Hello all,

The proposed I/O Standards are now ready as a new page for the Apache Beam
website, please review this PR
https://github.com/apache/beam/pull/24962

Thanks!

Herman Mak |  Customer Engineer, Hong Kong, Google Cloud |
herman...@google.com |  +852-3923-5417





On Wed, Dec 21, 2022 at 6:02 PM Herman Mak <herman...@google.com> wrote:

> Hello all,
>
> I've addressed the areas with comments with updated explanations and
> responses where necessary.
>
> Please do have a quick read if you have time.
> I shall follow-up with these datas as markdown changes to beam site in a
> couple of days for feedback.
>
> Thanks!
>
> Herman Mak |  Customer Engineer, Hong Kong, Google Cloud |
> herman...@google.com |  +852-3923-5417 <+852%203923%205417>
>
>
>
>
>
> On Sat, Dec 17, 2022 at 2:13 AM Andrew Pilloud <apill...@google.com>
> wrote:
>
>> By "Relational" I mean things like: Column Pruning, Filter Pushdown,
>> Table Statistics, Partition Metadata, Metastore. We have a bunch of one-off
>> implementations in various IOs (mostly BigQueryIO) and have been waiting
>> for IO standards to push them out to all IOs. This was section "F5 -
>> Relational" from https://s.apache.org/beam-io-api-standard-documentation
>>
>> On Thu, Dec 15, 2022 at 6:50 PM Herman Mak <herman...@google.com> wrote:
>>
>>> Hey all,
>>>
>>> Firstly apologies for the confusion.
>>>
>>> The scope of this effort is to *finalize and have this added to the
>>> Beam public documentation* to be used as a PR reference once we have
>>> resolved the comments.
>>> YES this document is a continuation of the below docs with some
>>> additional components such as testing!
>>>
>>> The idea is to convert this to a MD file and add a page under
>>> "Developing new I/O connectors" with some small cleanup work around this
>>> area in other pages.

▶ WHAT IS EXPECTED
In the Apache Beam thread above, which five things does Andrew Pilloud list to explain the term "Relational"?

▶ RECORDED DATA
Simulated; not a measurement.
{"formula": "Sc9Zr4Al11", "space_group": "Cmmm", "property": "plasma frequency and Fermi velocity", "method": {"name": "r²SCAN", "program": "The DFT code and BoltzTraP2 26.3.1", "known_error": "In our tests on 28 metals, its plasma frequencies missed the measured ones by 13% in the median and were mostly too high, most of all in the magnets Fe and FeSn, at 1.7 and 2.6 times the measured."}, "notes": ["BoltzTraP2 interpolated the bands from 1440 irreducible k-points. The sums over the Fermi surface are at 300 K, without spin–orbit coupling. The plasma frequency is Drude's, unscreened. All electrons are taken to have one mean free path λ, which isn't calculated. Correlations that make electrons heavier are left out.", "These are the figures of the magnetic order that is given, and can change much with that order."], "caution": "The crystal's structure or ground state is in some doubt; see the notes after the results.", "structure": {"cell": {"a": 16.821, "b": 18.515, "c": 3.044}, "sites": [["Sc", "2a", 0, 0, 0], ["Sc", "8p", 0.1195, 0.4124, 0], ["Sc", "8p", 0.1197, 0.2428, 0], ["Zr", "8p", 0.1491, 0.0831, 0], ["Al", "2c", 0.5, 0, 0.5], ["Al", "4h", 0.2642, 0, 0.5], ["Al", "4j", 0, 0.1422, 0.5], ["Al", "4j", 0, 0.3301, 0.5], ["Al", "8q", 0.2437, 0.3254, 0.5]], "relaxed_in": "r²SCAN", "starting_structure": "a calculated one from the Alexandria database"}, "values": {"plasma_frequency_eV": 2.06, "rms_fermi_velocity_1e5_m_per_s": 2.4, "resistivity_times_mean_free_path_1e-16_ohm_m2": 30.7, "lowest_plasma_frequency_eV": 1.59, "highest_plasma_frequency_eV": 2.49, "resistivity_times_mean_free_path_along_best_axis_1e-16_ohm_m2": 23.1, "resistivity_times_mean_free_path_along_worst_axis_1e-16_ohm_m2": 44.4, "spin_polarisation_of_current_percent": 6}, "ground_state": {"method": "r²SCAN", "program": "dft", "energy_above_hull_meV_per_atom": 84, "magnetic_order": "ferrimagnetic", "kind_of_order_is_decided_in_this_method": false}, "notes_on_the_results": {"notes": ["The plasma frequency is 2.49 eV along c, 2.00 along b and 1.59 along a, with a root mean square of 2.06.", "The resistivity times λ is 23.1 × 10⁻¹⁶ Ω m² along c, 31.3 along b and 44.4 along a, with a harmonic mean of 30.7.", "The mean plasma frequency is 1.50 eV for the majority spin and 1.42 eV for the minority spin, which add in squares. In these sums the two spins have 0.28 and 0.28 states per eV and atom, with root-mean-square velocities of 2.47 and 2.33 × 10⁵ m/s. With one relaxation time, the current's spin polarisation is 6%, in favour of the majority spin.", "The remaining notes are on the crystal's structure and ground state.", "The magnetic order is undecided, since the lowest states are too close to rank with confidence. DFT often gives a metal weak moments that the real one lacks, so this one's may not be real."]}, "run_times": {"this_property": ["r²SCAN single point with band energies, 12 runs (24 atoms, 180 k-points, spin-polarised): from 78 s (bands at 40 k-points) to 3.5 min (bands at 320 k-points) on 16 vCPUs (AMD EPYC), summing to 29 min.", "BoltzTraP2, band interpolation and Boltzmann transport, 5 runs (24 atoms, 25 bands): from 5 s (40 irreducible k-points) to 17 s (1,440 irreducible k-points) on 4 vCPUs (AMD EPYC), summing to 39 s.", "Together these used 7.8 vCPU-hours."]}}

▶ OUTPUT BELOW
The five things are Column Pruning, Filter Pushdown, Table Statistics, Partition Metadata and Metastore.